Congress appears to support proposal to allow more leave carry-over
July 30, 2003
ARLINGTON, Va. — Though they differ on much in the 2004 defense spending bill, both houses of Congress agree that servicemembers fighting America’s war on terrorism should be able to carry 120 days of leave to the next fiscal year.
For almost two years, troops engaged in the war on terrorism have been able to seek waivers to carry up to 90 days of annual accrued leave, a month more than the 60-day peacetime limit.
Sailors and Marines, routinely deployed for at least six months at a time, have been able to ask for those waivers to the use-or-lose leave policy since 1995.
But the war on terrorism has committed more and more troops to regions far from home, and now the Army is calling for yearlong deployments to missions in Iraq, prompting some lawmakers to seek ways to better compensate those deployed troops, said aides for both the House and Senate armed service committees.
The measure is tucked into the 2004 defense budget proposal, now in conference as the House and Senate work out differences.

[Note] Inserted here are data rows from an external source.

Relaxed surfaces of In13Ag3Zn2Ni6 (P3m1)

Miller indices refer to the conventional cell with roughly a = 4.4 Å, c = 27.5 Å. A slab's termination, or an adsorbate's site, needn't be the most stable one. Unless it was free, the lattice is the bulk crystal's, which may come from another functional.

A (0001) slab (3 Ag, 13 In, 6 Ni and 2 Zn atoms), relaxed in RPBE with the first 11 atoms held:
24
Lattice="4.4985 0 0 -2.2493 3.8958 0 0 0 40.905" pbc="T T F"
In 0 2.597 5.814
Ag 2.249 1.299 7.108
In 0 0 8.42
In 2.249 1.299 10.282
Ni 0 0 11.112
In 0 2.597 12.013
In 0 0 13.854
Ni 0 2.597 14.72
In 2.249 1.299 15.68
In 0 2.597 17.378
Ni 2.249 1.299 18.503
In 0 0 19.279
Ni 0 2.597 20.052
In 2.249 1.299 21.191
In 0 2.597 22.799
Ni 2.249 1.299 23.885
Zn 0 0 24.634
Ni 0 2.597 25.37
In 2.249 1.299 26.446
In 0 2.597 28.103
Ag 2.249 1.299 29.503
Zn 0 0 30.566
Ag 0 2.597 31.183
In 2.249 1.299 32.86

A (0001) slab with C added as an adsorbate (9 Ag, 1 C, 39 In, 18 Ni and 6 Zn atoms), relaxed in RPBE with the first 33 atoms held:
73
Lattice="0 7.7916 0 -6.7478 3.8958 0 0 0 40.905" pbc="T T F"
In -4.499 2.597 5.814
In 0 2.597 5.814
In -2.249 6.493 5.814
Ag -2.249 1.299 7.108
Ag -4.499 5.194 7.108
Ag 0 5.194 7.108
In 0 0 8.42
In -2.249 3.896 8.42
In -4.499 7.792 8.42
In -2.249 1.299 10.282
In -4.499 5.194 10.282
In 0 5.194 10.282
Ni 0 0 11.112
Ni -2.249 3.896 11.112
Ni -4.499 7.792 11.112
In -4.499 2.597 12.013
In 0 2.597 12.013
In -2.249 6.493 12.013
In 0 0 13.854
In -2.249 3.896 13.854
In -4.499 7.792 13.854
Ni -4.499 2.597 14.72
Ni 0 2.597 14.72
Ni -2.249 6.493 14.72
In -2.249 1.299 15.68
In -4.499 5.194 15.68
In 0 5.194 15.68
In -4.499 2.597 17.378
In 0 2.597 17.378
In -2.249 6.493 17.378
Ni -2.249 1.299 18.503
Ni -4.499 5.194 18.503
Ni 0 5.194 18.503
In -6.746 3.895 19.272
In -2.248 3.895 19.272
In -4.497 7.79 19.272
Ni -4.494 2.594 20.048
Ni -2.244 6.491 20.048
Ni -6.745 6.491 20.06
In -2.245 1.297 21.184
In -4.496 5.193 21.184
In -6.744 9.087 21.184
In -6.741 6.489 22.826
In -2.244 6.495 22.799
In -4.498 10.383 22.799
Ni -2.248 1.297 23.873
Ni -4.477 5.182 23.864
Ni -6.746 9.09 23.873
Zn -6.746 3.897 24.61
Zn -2.259 3.901 24.598
Zn -4.499 7.789 24.61
Ni -0.013 2.605 25.41
Ni -2.247 6.514 25.38
Ni -4.516 10.376 25.38
In -2.273 1.327 26.428
In -4.482 5.185 26.413
In -0.036 5.201 26.428
In -6.742 6.49 28.074
In -2.241 6.594 28.113
In -4.582 10.331 28.113
Ag -4.394 5.134 29.388
Ag -2.313 1.446 29.591
Ag -0.16 5.176 29.591
Zn -6.732 3.895 30.17
Zn -4.49 7.778 30.17
Zn -2.287 3.917 30.904
Ag -6.74 6.488 30.919
Ag -2.203 6.636 31.285
Ag -4.599 10.277 31.285
In -4.398 5.136 32.519
In -1.122 0.77 33.177
C -6.216 6.186 33.179
In -5.726 8.378 33.177

A (0001) slab with C added as an adsorbate (9 Ag, 1 C, 39 In, 18 Ni and 6 Zn atoms), relaxed in RPBE with the first 33 atoms held:
73
Lattice="0 7.7916 0 -6.7478 3.8958 0 0 0 40.905" pbc="T T F"
In -4.499 2.597 5.814
In 0 2.597 5.814
In -2.249 6.493 5.814
Ag -2.249 1.299 7.108
Ag -4.499 5.194 7.108
Ag 0 5.194 7.108
In 0 0 8.42
In -2.249 3.896 8.42
In -4.499 7.792 8.42
In -2.249 1.299 10.282
In -4.499 5.194 10.282
In 0 5.194 10.282
Ni 0 0 11.112
Ni -2.249 3.896 11.112
Ni -4.499 7.792 11.112
In -4.499 2.597 12.013
In 0 2.597 12.013
In -2.249 6.493 12.013
In 0 0 13.854
In -2.249 3.896 13.854
In -4.499 7.792 13.854
Ni -4.499 2.597 14.72
Ni 0 2.597 14.72
Ni -2.249 6.493 14.72
In -2.249 1.299 15.68
In -4.499 5.194 15.68
In 0 5.194 15.68
In -4.499 2.597 17.378
In 0 2.597 17.378
In -2.249 6.493 17.378
Ni -2.249 1.299 18.503
Ni -4.499 5.194 18.503
Ni 0 5.194 18.503
In 0 0 19.273
In -2.25 3.895 19.269
In -4.498 7.79 19.269
Ni 0 2.599 20.057
Ni -2.248 6.489 20.051
Ni -4.5 10.385 20.051
In -4.496 5.191 21.18
In 0 5.19 21.186
In -2.252 9.087 21.18
In 0 2.594 22.81
In -2.247 6.489 22.803
In -4.501 10.385 22.802
Ni -4.501 5.191 23.863
Ni 0 5.206 23.887
Ni -2.246 9.087 23.863
Zn -2.249 3.883 24.603
Zn -4.499 7.779 24.603
Zn 0 7.777 24.618
Ni 0 2.607 25.385
Ni -2.261 6.452 25.382
Ni -4.486 10.348 25.382
In -4.512 5.141 26.42
In -2.236 9.037 26.42
In 0 5.196 26.454
In 0 2.605 28.038
In -2.281 6.409 28.104
In -4.467 10.305 28.104
Ag -4.64 5.038 29.53
Ag -2.108 8.933 29.53
Ag 0.001 5.456 29.698
Zn -2.257 3.89 30.14
Zn -4.49 7.786 30.146
Ag -0.001 2.703 30.849
Ag -4.347 2.51 31.203
Ag -2.4 6.402 31.206
Zn 0 7.605 31.414
C -0.002 1.397 32.666
In -2.207 1.668 32.892
In -4.544 5.567 32.893
In -6.737 8.825 33.053

A (0001) slab with C added as an adsorbate (9 Ag, 1 C, 39 In, 18 Ni and 6 Zn atoms), relaxed in RPBE with the first 33 atoms held:
73
Lattice="0 7.7916 0 -6.7478 3.8958 0 0 0 40.905" pbc="T T F"
In -4.499 2.597 5.814
In 0 2.597 5.814
In -2.249 6.493 5.814
Ag -2.249 1.299 7.108
Ag -4.499 5.194 7.108
Ag 0 5.194 7.108
In 0 0 8.42
In -2.249 3.896 8.42
In -4.499 7.792 8.42
In -2.249 1.299 10.282
In -4.499 5.194 10.282
In 0 5.194 10.282
Ni 0 0 11.112
Ni -2.249 3.896 11.112
Ni -4.499 7.792 11.112
In -4.499 2.597 12.013
In 0 2.597 12.013
In -2.249 6.493 12.013
In 0 0 13.854
In -2.249 3.896 13.854
In -4.499 7.792 13.854
Ni -4.499 2.597 14.72
Ni 0 2.597 14.72
Ni -2.249 6.493 14.72
In -2.249 1.299 15.68
In -4.499 5.194 15.68
In 0 5.194 15.68
In -4.499 2.597 17.378
In 0 2.597 17.378
In -2.249 6.493 17.378
Ni -2.249 1.299 18.503
Ni -4.499 5.194 18.503
Ni 0 5.194 18.503
In -6.747 3.896 19.275
In -2.249 3.896 19.271
In -4.497 7.792 19.271
Ni -2.248 6.492 20.05
Ni -4.496 2.595 20.051
Ni -6.746 6.496 20.053
In -2.249 1.299 21.184
In -4.493 5.194 21.183
In -6.745 9.089 21.184
In -4.497 2.599 22.804
In -6.743 6.492 22.807
In -2.241 6.495 22.803
Ni -2.242 1.301 23.872
Ni -4.496 5.197 23.869
Ni -6.742 9.094 23.876
Zn -2.243 3.885 24.607
Zn -4.487 7.78 24.608
Zn -6.739 11.678 24.614
Ni -6.735 6.501 25.386
Ni -2.244 6.46 25.382
Ni -4.478 10.354 25.384
In -4.5 5.148 26.421
In -2.222 9.046 26.425
In -6.734 9.091 26.436
In -2.241 6.414 28.102
In -6.731 6.52 28.058
In -4.478 10.311 28.107
Ag -4.565 5.1 29.459
Ag -2.141 9.006 29.459
Ag -6.734 9.217 29.641
Zn -4.465 7.807 30.21
Zn -2.249 3.91 30.265
Zn -6.729 11.636 30.809
Ag -6.725 6.604 30.939
Ag -4.391 2.549 31.204
Ag -2.328 6.463 31.182
C -6.728 4.968 32.59
In -4.511 5.499 32.748
In -2.2 1.585 32.763
In -6.718 10.47 33.641

A (0001) slab with CH3 added as an adsorbate (9 Ag, 1 C, 3 H, 39 In, 18 Ni and 6 Zn atoms), relaxed in RPBE with the first 33 atoms held:
76
Lattice="0 7.7916 0 -6.7478 3.8958 0 0 0 40.905" pbc="T T F"
In -4.499 2.597 5.814
In 0 2.597 5.814
In -2.249 6.493 5.814
Ag -2.249 1.299 7.108
Ag -4.499 5.194 7.108
Ag 0 5.194 7.108
In 0 0 8.42
In -2.249 3.896 8.42
In -4.499 7.792 8.42
In -2.249 1.299 10.282
In -4.499 5.194 10.282
In 0 5.194 10.282
Ni 0 0 11.112
Ni -2.249 3.896 11.112
Ni -4.499 7.792 11.112
In -4.499 2.597 12.013
In 0 2.597 12.013
In -2.249 6.493 12.013
In 0 0 13.854
In -2.249 3.896 13.854
In -4.499 7.792 13.854
Ni -4.499 2.597 14.72
Ni 0 2.597 14.72
Ni -2.249 6.493 14.72
In -2.249 1.299 15.68
In -4.499 5.194 15.68
In 0 5.194 15.68
In -4.499 2.597 17.378
In 0 2.597 17.378
In -2.249 6.493 17.378
Ni -2.249 1.299 18.503
Ni -4.499 5.194 18.503
Ni 0 5.194 18.503
In -2.25 3.895 19.274
In -4.5 7.791 19.274
In -0.001 7.791 19.274
Ni -0.003 2.596 20.053
Ni -2.25 6.492 20.053
Ni -4.501 10.386 20.054
In -4.501 5.192 21.179
In -0.003 5.192 21.189
In -2.253 9.088 21.19
In -0.003 2.594 22.805
In -2.254 6.49 22.805
In -4.503 10.387 22.805
Ni -4.501 5.192 23.853
Ni -0.005 5.191 23.88
Ni -2.254 9.087 23.879
Zn -2.255 3.889 24.626
Zn -4.506 7.789 24.627
Zn -0.011 7.785 24.627
Ni -0.01 2.59 25.388
Ni -2.262 6.486 25.388
Ni -4.512 10.379 25.389
In -4.511 5.183 26.405
In -0.012 5.186 26.435
In -2.261 9.085 26.435
In -0.002 2.584 28.126
In -2.271 6.482 28.125
In -4.514 10.386 28.128
Ag -4.508 5.18 29.496
Ag -0.022 5.182 29.476
Ag -2.262 9.086 29.471
Zn -2.246 3.874 30.625
Zn -4.511 7.799 30.567
Zn -0.03 7.771 30.583
Ag -0.013 2.586 31.163
Ag -2.258 6.489 31.163
Ag -4.519 10.366 31.166
In -4.514 5.177 32.5
In -2.265 9.082 32.746
In -0.012 5.175 32.758
C -4.513 5.187 34.71
H -5.412 4.666 35.06
H -3.613 4.671 35.064
H -4.518 6.227 35.056

A (0001) slab with CH3 added as an adsorbate (9 Ag, 1 C, 3 H, 39 In, 18 Ni and 6 Zn atoms), relaxed in RPBE with the first 39 atoms held:
76
Lattice="0 7.7916 0 -6.7478 3.8958 0 0 0 40.905" pbc="T T F"
In -2.249 1.299 5.573
In -4.499 5.194 5.573
In 0 5.194 5.573
Ag -4.499 2.597 7.252
Ag 0 2.597 7.252
Ag -2.249 6.493 7.252
Zn 0 0 7.857
Zn -2.249 3.896 7.857
Zn -4.499 7.792 7.857
Ag -2.249 1.299 8.93
Ag -4.499 5.194 8.93
Ag 0 5.194 8.93
In -4.499 2.597 10.33
In 0 2.597 10.33
In -2.249 6.493 10.33
In -2.249 1.299 11.994
In -4.499 5.194 11.994
In 0 5.194 11.994
Ni -4.499 2.597 13.023
Ni 0 2.597 13.023
Ni -2.249 6.493 13.023
Zn 0 0 13.804
Zn -2.249 3.896 13.804
Zn -4.499 7.792 13.804
Ni -2.249 1.299 14.542
Ni -4.499 5.194 14.542
Ni 0 5.194 14.542
In -4.499 2.597 15.604
In 0 2.597 15.604
In -2.249 6.493 15.604
In -2.249 1.299 17.22
In -4.499 5.194 17.22
In 0 5.194 17.22
Ni -4.499 2.597 18.358
Ni 0 2.597 18.358
Ni -2.249 6.493 18.358
In 0 0 19.13
In -2.249 3.896 19.13
In -4.499 7.792 19.13
Ni -4.495 5.192 19.907
Ni 0 5.198 19.907
Ni -2.252 9.088 19.907
In -4.498 2.596 21.029
In -6.747 6.492 21.027
In -2.248 6.492 21.029
In -2.247 1.297 22.726
In -4.497 5.193 22.726
In -6.746 9.088 22.726
Ni -4.496 2.595 23.69
Ni -6.745 6.491 23.664
Ni -2.247 6.491 23.69
In -6.745 3.899 24.583
In -2.241 3.891 24.582
In -4.501 7.787 24.583
In -4.495 2.595 26.397
In -6.744 6.49 26.359
In -2.246 6.49 26.397
Ni -2.248 3.894 27.334
Ni -4.492 7.79 27.334
Ni -6.744 11.681 27.334
In -2.218 1.311 28.157
In -4.522 5.207 28.158
In -6.744 9.056 28.157
In -2.32 3.937 30.03
In -4.419 7.832 30.03
In -6.743 11.596 30.03
Ag -2.151 1.35 31.305
Ag -4.588 5.245 31.306
Ag -6.744 8.977 31.308
In -4.494 10.385 32.55
In -2.245 6.49 32.55
In -6.744 6.487 32.743
C 0.001 2.592 34.975
H -0.902 3.104 35.333
H -6.74 5.451 35.335
H -5.854 7.013 35.336

A (0001) slab (9 Ag, 39 In, 18 Ni and 6 Zn atoms), relaxed in RPBE with the first 33 atoms held:
72
Lattice="0 7.7916 0 -6.7478 3.8958 0 0 0 40.905" pbc="T T F"
In -4.499 2.597 5.814
In 0 2.597 5.814
In -2.249 6.493 5.814
Ag -2.249 1.299 7.108
Ag -4.499 5.194 7.108
Ag 0 5.194 7.108
In 0 0 8.42
In -2.249 3.896 8.42
In -4.499 7.792 8.42
In -2.249 1.299 10.282
In -4.499 5.194 10.282
In 0 5.194 10.282
Ni 0 0 11.112
Ni -2.249 3.896 11.112
Ni -4.499 7.792 11.112
In -4.499 2.597 12.013
In 0 2.597 12.013
In -2.249 6.493 12.013
In 0 0 13.854
In -2.249 3.896 13.854
In -4.499 7.792 13.854
Ni -4.499 2.597 14.72
Ni 0 2.597 14.72
Ni -2.249 6.493 14.72
In -2.249 1.299 15.68
In -4.499 5.194 15.68
In 0 5.194 15.68
In -4.499 2.597 17.378
In 0 2.597 17.378
In -2.249 6.493 17.378
Ni -2.249 1.299 18.503
Ni -4.499 5.194 18.503
Ni 0 5.194 18.503
In 0 0 19.275
In -2.25 3.896 19.277
In -4.499 7.791 19.277
Ni -0.001 2.596 20.055
Ni -2.248 6.494 20.055
Ni -4.5 10.389 20.055
In -2.25 1.298 21.187
In -4.499 5.194 21.186
In -0.001 5.194 21.188
In -4.499 2.597 22.806
In 0 2.597 22.806
In -2.251 6.492 22.806
Ni -4.499 5.195 23.882
Ni -0.002 5.192 23.885
Ni -2.252 9.09 23.884
Zn -2.252 3.894 24.637
Zn -4.502 7.791 24.637
Zn -0.004 7.79 24.64
Ni -0.007 2.579 25.383
Ni -2.242 6.498 25.383
Ni -4.518 10.392 25.383
In -4.484 5.203 26.444
In -0.003 5.172 26.447
In -2.271 9.099 26.447
In -4.531 2.617 28.125
In 0 2.559 28.124
In -2.218 6.511 28.125
Ag -2.326 1.347 29.536
Ag -4.415 5.243 29.542
Ag -6.743 8.999 29.536
Zn -6.744 3.898 30.186
Zn -2.242 3.899 30.877
Zn -4.492 7.796 30.886
Ag -4.593 2.659 31.196
Ag -6.741 6.38 31.196
Ag -2.143 6.554 31.197
In -2.303 1.343 32.955
In -4.427 5.234 32.959
In -6.738 9.021 32.955

A (0001) slab with CH3 added as an adsorbate (9 Ag, 1 C, 3 H, 39 In, 18 Ni and 6 Zn atoms), relaxed in RPBE with the first 33 atoms held:
76
Lattice="0 7.7916 0 -6.7478 3.8958 0 0 0 40.905" pbc="T T F"
In -4.499 2.597 5.814
In 0 2.597 5.814
In -2.249 6.493 5.814
Ag -2.249 1.299 7.108
Ag -4.499 5.194 7.108
Ag 0 5.194 7.108
In 0 0 8.42
In -2.249 3.896 8.42
In -4.499 7.792 8.42
In -2.249 1.299 10.282
In -4.499 5.194 10.282
In 0 5.194 10.282
Ni 0 0 11.112
Ni -2.249 3.896 11.112
Ni -4.499 7.792 11.112
In -4.499 2.597 12.013
In 0 2.597 12.013
In -2.249 6.493 12.013
In 0 0 13.854
In -2.249 3.896 13.854
In -4.499 7.792 13.854
Ni -4.499 2.597 14.72
Ni 0 2.597 14.72
Ni -2.249 6.493 14.72
In -2.249 1.299 15.68
In -4.499 5.194 15.68
In 0 5.194 15.68
In -4.499 2.597 17.378
In 0 2.597 17.378
In -2.249 6.493 17.378
Ni -2.249 1.299 18.503
Ni -4.499 5.194 18.503
Ni 0 5.194 18.503
In 0 0.001 19.271
In -2.249 3.897 19.273
In -4.498 7.792 19.272
Ni -4.499 2.598 20.052
Ni -0.001 2.596 20.054
Ni -2.246 6.496 20.055
In -2.251 1.302 21.185
In -4.497 5.195 21.179
In -6.744 9.09 21.184
In -4.499 2.6 22.812
In 0 2.594 22.806
In -2.245 6.495 22.803
Ni -2.252 1.301 23.876
Ni -4.498 5.193 23.853
Ni -6.742 9.087 23.865
Zn -0.002 0.006 24.61
Zn -2.251 3.899 24.612
Zn -4.494 7.795 24.612
Ni 0.001 2.6 25.387
Ni -2.231 6.502 25.379
Ni -4.519 10.398 25.403
In -2.258 1.319 26.431
In -4.493 5.212 26.403
In -6.746 9.081 26.425
In -0.005 2.597 28.102
In -2.226 6.493 28.061
In -4.532 10.402 28.126
Ag -2.353 1.373 29.532
Ag -4.425 5.279 29.501
Ag -6.723 8.943 29.635
Zn -0.042 7.788 29.77
Zn -2.219 3.903 30.78
Zn -4.537 7.854 30.93
Ag -2.179 6.566 30.997
Ag -0.012 2.429 31.159
Ag -4.649 2.716 31.161
In -4.381 5.336 32.579
In -2.478 1.617 32.812
In -0.176 7.412 32.871
C -3.879 5.618 34.727
H -2.855 5.268 34.896
H -3.954 6.687 34.957
H -4.584 5.046 35.341

A (0001) slab (9 Ag, 39 In, 18 Ni and 6 Zn atoms), relaxed in RPBE with the first 33 atoms held:
72
Lattice="0 7.7916 0 -6.7478 3.8958 0 0 0 40.905" pbc="T T F"
In -4.499 2.597 5.814
In 0 2.597 5.814
In -2.249 6.493 5.814
Ag -2.249 1.299 7.108
Ag -4.499 5.194 7.108
Ag 0 5.194 7.108
In 0 0 8.42
In -2.249 3.896 8.42
In -4.499 7.792 8.42
In -2.249 1.299 10.282
In -4.499 5.194 10.282
In 0 5.194 10.282
Ni 0 0 11.112
Ni -2.249 3.896 11.112
Ni -4.499 7.792 11.112
In -4.499 2.597 12.013
In 0 2.597 12.013
In -2.249 6.493 12.013
In 0 0 13.854
In -2.249 3.896 13.854
In -4.499 7.792 13.854
Ni -4.499 2.597 14.72
Ni 0 2.597 14.72
Ni -2.249 6.493 14.72
In -2.249 1.299 15.68
In -4.499 5.194 15.68
In 0 5.194 15.68
In -4.499 2.597 17.378
In 0 2.597 17.378
In -2.249 6.493 17.378
Ni -2.249 1.299 18.503
Ni -4.499 5.194 18.503
Ni 0 5.194 18.503
In 0.001 0.002 19.272
In -2.249 3.897 19.272
In -4.498 7.793 19.272
Ni -4.498 2.6 20.053
Ni -6.747 6.493 20.055
Ni -2.248 6.497 20.053
In -2.25 1.302 21.184
In -4.494 5.197 21.184
In -6.746 9.093 21.182
In -4.499 2.606 22.806
In -6.746 6.494 22.8
In -2.244 6.501 22.806
Ni -2.25 1.305 23.877
Ni -4.492 5.201 23.876
Ni -6.745 9.096 23.863
Zn -6.745 3.913 24.618
Zn -2.248 3.904 24.614
Zn -4.493 7.8 24.614
Ni -4.518 2.617 25.388
Ni -6.743 6.5 25.374
Ni -2.223 6.512 25.388
In -2.266 1.329 26.434
In -4.477 5.225 26.433
In -6.745 9.091 26.423
In -4.529 2.633 28.106
In -6.745 6.5 28.08
In -2.214 6.526 28.105
Ag -2.337 1.398 29.537
Ag -4.407 5.296 29.539
Ag -6.744 8.983 29.591
Zn -6.745 3.948 29.851
Zn -2.252 3.946 30.794
Zn -4.491 7.842 30.794
Ag -4.656 2.717 31.124
Ag -6.746 6.417 31.097
Ag -2.086 6.612 31.124
In -2.546 1.66 32.872
In -4.197 5.557 32.872
In -6.745 11.669 32.922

The bill won’t be worked again until House members return from their summer recess on Sept. 2.
As it stands, those who qualify to carry over as many as 90 days are those who meet the following criteria:
¶ Uniformed personnel who have served for 120 days or more in imminent-danger or hostile-fire areas.
¶ Members, though not those in hostile-fire or imminent-danger areas, who are assigned to a designated deployable ship, mobile unit or similar duty.
¶ Members in duty assignments in support of contingency operations, as defined by the secretary of defense.
¶ Guard and Reserve members who performed full-time training or other full-time duty for more than 29 days.
Defense Secretary Donald Rumsfeld in October 2002 authorized troops involved in operations Enduring Freedom and Noble Eagle to carry 90 days.
In a June 25 memo, Charles Abell, principal undersecretary of defense for personnel and readiness, authorized the services to let troops supporting Operation Iraqi Freedom do the same.
“That wouldn’t be a bad thing at all,” said Staff Sgt. Matt Miller, a spokesman for the Air Force’s personnel center. “They’ve earned it, they should be able to take it. But that’s just my personal opinion. I don’t make those decisions and we’ve gotten no direction.”
Marine expeditionary units that travel with the Navy on routine six-month deployments typically get roughly a month’s “down time” upon returning home, said Capt. Jeff Landis, adding the Corps has experience in giving Marines a large lump of time away from the job.
Uniformed personnel accumulate 2.5 days of annual leave for every month of active service.
The transfer isn’t always automatic, service officials warned, encouraging troops to take the initiative and apply for the special leave accrual through their chain of command and personnel centers to find out if they qualify and, if so, how much leave they can take at one time.